The method generally proceeds in two steps:
\begin{enumerate}
\item Estimate the time derivatives of the system ${\mat{\widehat{\dot X}}} = G(\mat X)$ for some smoothing function $G$
\item Choosing a sparse regression method, solve the problem $\underset{\text{sparse } \mat \Xi}{\arg\min} \left\| \mat{\widehat{\dot{X}}} - \mat \Xi \mat \Theta(\mat X) \right\|^2$
\end{enumerate}
This general process is sketched out in Figure \ref{fig:sindy}. Researchers have tried a few different methods for calculating the derivatives, broadly grouped into global methods (e.g. L-1 total variation minimization of \cite{Chartrand2011}) and local methods (e.g. Savitzky-Golay smoothing). Different ways of applying sparsity has attracted more attention, including sequentially thresholding linear regression, nonconvex penalties such as L-0 with a relaxation-based minimization method \citep{zheng2018unified,Champion2020}, an L-0 constraint \citep{Bertsimas2023}, and Bayesian methods for a prior distribution such as spike-slab or regularized horseshoe priors \citep{Hirsh2022,gao2022bayesian}. The latter two papers also demonstrate an interesting line of innovation, eschewing derivatives and using the integral of function library in the loss term. A related approach instead uses the weak form of the differential equation, yielding a solution that {\it is} convex, but which does not provide as straightforward an interpretation of the measurement noise. Most of these methods can benefit from ensembling the data and library terms, as in \cite{Fasel2022}, but others, such as \cite{Kaptanoglu2021} for identifying Galerkin modes of globally stable fluid flows, require a specific form of function library.
% A trade-off SINDy faces is that while sparse regression techniques work better with orthogonal basis functions, ODE for most physical systems have terms that are not orthogonal, e.g. the Lorenz system.
This paper seeks to make SINDy more resilient to noise by taking a data assimilation approach. It instead presents the Kalman SINDy steps:
\begin{enumerate}
\item Estimate the state and time derivatives of the system ${\mat{\widehat{\dot X}}}, \mat{\widehat X} = G(\mat X)$ where $G$ applies Kalman smoothing
\item Choosing a sparse regression method, solve the problem $\underset{\text{sparse } \mat \Xi}{\arg\min} \left\| \mat{\widehat{\dot{X}}} - \mat \Xi \mat \Theta(\mat {\widehat X}) \right\|^2$
\end{enumerate}
\subsection{Kalman Smoothing}
Kalman filtering and smoothing refers to a group of optimal estimation techniques to assimilate measurement noise to a random process.

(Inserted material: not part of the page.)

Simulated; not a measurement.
{"formula": "Cu2MgRh4S8", "space_group": "R-3m", "property": "Seebeck coefficient against doping and temperature", "of": {"carriers": "electrons"}, "method": {"name": "Boltzmann equation at a constant relaxation time, on r²SCAN's bands with spin–orbit coupling", "program": "The DFT code and BoltzTraP2 26.3.1", "known_error": "In our tests on 18 doped crystals with gaps under 1 eV in r²SCAN, it missed 76 measured coefficients by 24 μV/K in the median, and nine in ten by under 100."}, "notes": ["BoltzTraP2 interpolated the bands from 149 k-points that symmetry leaves distinct, and misses further points near the edges by about 1 meV.", "The undoped values hang on the gap, and the coefficient above all on the assumption that electrons and holes have the same relaxation time.", "Each mass is that of one parabolic band with as many electrons and the same conductivity or Seebeck coefficient. Those are of the electrons alone, and count the undoped crystal's own among them.", "The values without an axis are for grains of all orientations side by side.", "While one sign of carrier conducts, the coefficient depends on how the relaxation time changes with energy, and not on its length. The second set of values has scattering in proportion to the density of states, which in doped crystals missed measurements by more, nearly always falling short, and sometimes had the wrong sign.", "The highest power factor is sought among the dopings of 10¹⁷ to 10²¹ per cm³ that give the coefficient the carriers' own sign, and leave the Fermi level within 0.5 eV of the gap.", "Doping only moves the Fermi level in the static crystal's bands, which is crude at 10²¹ per cm³. Phonon drag and polarons are left out, and whether the crystal can be so doped or so heated isn't calculated.", "The remaining notes are on the crystal's structure and ground state.", "r²SCAN puts Cu's and Ag's filled d levels too high, so such a compound's gap is typically 0.6 to 1.1 eV too narrow, and can close."], "caution": "Some of these results are doubtful; see the notes after them.", "values": {"net_doping_per_cm3": [1e+18, 1e+19, 1e+20, 1e+21], "seebeck_coefficient_microvolt_per_K": {"300 K": [-517, -337, -155, -42], "600 K": [-221, -270, -230, -78], "900 K": [-175, -184, -216, -107]}, "seebeck_coefficient_with_scattering_by_density_of_states_microvolt_per_K": {"300 K": [-477, -285, -113, -16], "600 K": [-321, -305, -182, -47], "900 K": [-237, -234, -201, -73]}, "seebeck_coefficient_by_axis_microvolt_per_K": {"a": {"300 K": [-508, -333, -151, -40], "600 K": [-170, -235, -224, -74], "900 K": [-139, -149, -200, -103]}, "c": {"300 K": [-534, -344, -161, -46], "600 K": [-319, -332, -240, -82], "900 K": [-240, -243, -243, -112]}}, "conductivity_over_relaxation_time_1e18_per_ohm_m_s": {"300 K": [0.047, 0.45, 4.4, 37], "600 K": [0.72, 0.9, 4.2, 35], "900 K": [3.3, 3.5, 5.4, 33]}, "conductivity_over_relaxation_time_by_axis_1e18_per_ohm_m_s": {"a": {"300 K": [0.045, 0.43, 4.2, 32], "600 K": [0.71, 0.87, 3.9, 30], "900 K": [3.2, 3.3, 4.9, 28]}, "c": {"300 K": [0.05, 0.49, 4.9, 45], "600 K": [0.73, 0.97, 4.9, 43], "900 K": [3.6, 3.8, 6.3, 41]}}, "undoped_seebeck_coefficient_microvolt_per_K": {"300 K": -315, "600 K": -213, "900 K": -174}, "undoped_seebeck_coefficient_with_scattering_by_density_of_states_microvolt_per_K": {"300 K": -588, "600 K": -322, "900 K": -237}, "undoped_seebeck_coefficient_by_axis_microvolt_per_K": {"a": {"300 K": -213, "600 K": -160, "900 K": -138}, "c": {"300 K": -554, "600 K": -316, "900 K": -240}}, "undoped_conductivity_over_relaxation_time_1e18_per_ohm_m_s": {"300 K": 0.01, "600 K": 0.7, "900 K": 3.3}, "undoped_conductivity_over_relaxation_time_by_axis_1e18_per_ohm_m_s": {"a": {"300 K": 0.011, "600 K": 0.7, "900 K": 3.2}, "c": {"300 K": 0.0093, "600 K": 0.71, "900 K": 3.6}}, "undoped_carriers_of_each_sign_per_cm3": {"300 K": 1.7e+17, "600 K": 1.3e+19, "900 K": 7.1e+19}, "fermi_level_above_the_conduction_band_bottom_eV": {"300 K": [-0.09, -0.03, 0.04, 0.23], "600 K": [-0.11, -0.09, 0.0, 0.22], "900 K": [-0.08, -0.08, -0.03, 0.21]}, "conductivity_mass_in_electron_masses": {"300 K": [0.62, 0.62, 0.64, 0.77], "600 K": [0.67, 0.67, 0.68, 0.81], "900 K": [0.74, 0.74, 0.75, 0.87]}, "seebeck_mass_in_electron_masses": {"300 K": [1.4, 1.4, 1.4, 1.4], "600 K": [1.4, 1.4, 1.4, 1.3], "900 K": [1.4, 1.4, 1.4, 1.3]}, "highest_power_factor_over_relaxation_time_1e10_W_per_m_K2_s": {"300 K": 11, "600 K": 28, "900 K": 42}, "doping_at_that_power_factor_per_cm3": {"300 K": 1e+20, "600 K": 3e+20, "900 K": 5e+20}, "seebeck_coefficient_at_that_power_factor_microvolt_per_K": {"300 K": -134, "600 K": -146, "900 K": -150}, "gap_of_these_bands_eV": 0.35}, "structure": {"cell": {"a": 6.958, "c": 17.733}, "sites": [["Cu", "6c", 0, 0, 0.1402], ["Mg", "3a", 0, 0, 0], ["Rh", "3b", 0, 0, 0.5], ["Rh", "9e", 0.5, 0, 0], ["S", "6c", 0, 0, 0.2643], ["S", "18h", 0.1533, 0.8467, 0.5861]], "relaxed_in": "r²SCAN", "starting_structure": "a calculated one from the Materials Project"}, "ground_state": {"method": "r²SCAN", "program": "dft", "energy_above_hull_meV_per_atom": 59, "magnetic_order": "none"}, "notes_on_the_results": {"notes": ["The undoped crystal's own electrons and holes change the coefficient by 10 μV/K or more up to 10¹⁸ per cm³ at 300 K, up to 10¹⁹ at 600 K and up to 10²⁰ at 900 K, and the second set's often at heavier doping and lower temperature too. Those values hang on the gap, and on giving electrons and holes the same relaxation time. r²SCAN usually makes a gap too narrow. HSE06 gives these bands a gap of 0.98 eV.", "The bands have a gap of 0.35 eV, against a gap of 0.34 eV without spin–orbit coupling.", "Within 0.3 eV of their bottom, the conduction bands have minima at the zone-boundary point k = (0, 0.5, 1) (3 valleys). Here k is in the reciprocal axes of the conventional cell. Valleys with a barrier of under 15 meV between them count as one.", "The remaining notes are on the crystal's structure and ground state.", "Learned potentials relaxed some other structures of this formula and put them higher, and DFT didn't calculate them, so one may still be lower."]}, "run_times": {"this_property": ["r²SCAN+SOC single point with band energies, 3 runs (15 atoms, 108 k-points): from 18 s (bands at 28 k-points) to 2.6 min (bands at 121 k-points) on 16 vCPUs (Intel Xeon), summing to 3.3 min.", "BoltzTraP2, band interpolation and Boltzmann transport (15 atoms, 13 bands, 149 irreducible k-points): 5 s on 4 vCPUs (AMD EPYC).", "BoltzTraP2, band interpolation and search for valleys (15 atoms, 13 bands, 149 irreducible k-points): 3 s on 4 vCPUs (AMD EPYC).", "Together these used 54 vCPU-minutes."]}}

Filtering refers to incorporating new measurements in real-time, while smoothing refers to estimating the underlying state or signal using a complete trajectory of (batch) measurements.
While the processes this paper is concerned with are not random, in the first step of SINDy they are unknown, and so probabilistic language is appropriate.
In adding Kalman smoothing to SINDy, we introduce a distinction between the measurement variables and the state variables of the dynamical system in equation
\ref{eqn:sindy_ode}. As such, the inputs to the problem become $m$ time points of measurements of $k$ variables ($\mat Z\in \R{k\times m}$) and a linear transform from the state to the measurement variables $\mat H \in \R{n \times k}$ describing how the process is measured.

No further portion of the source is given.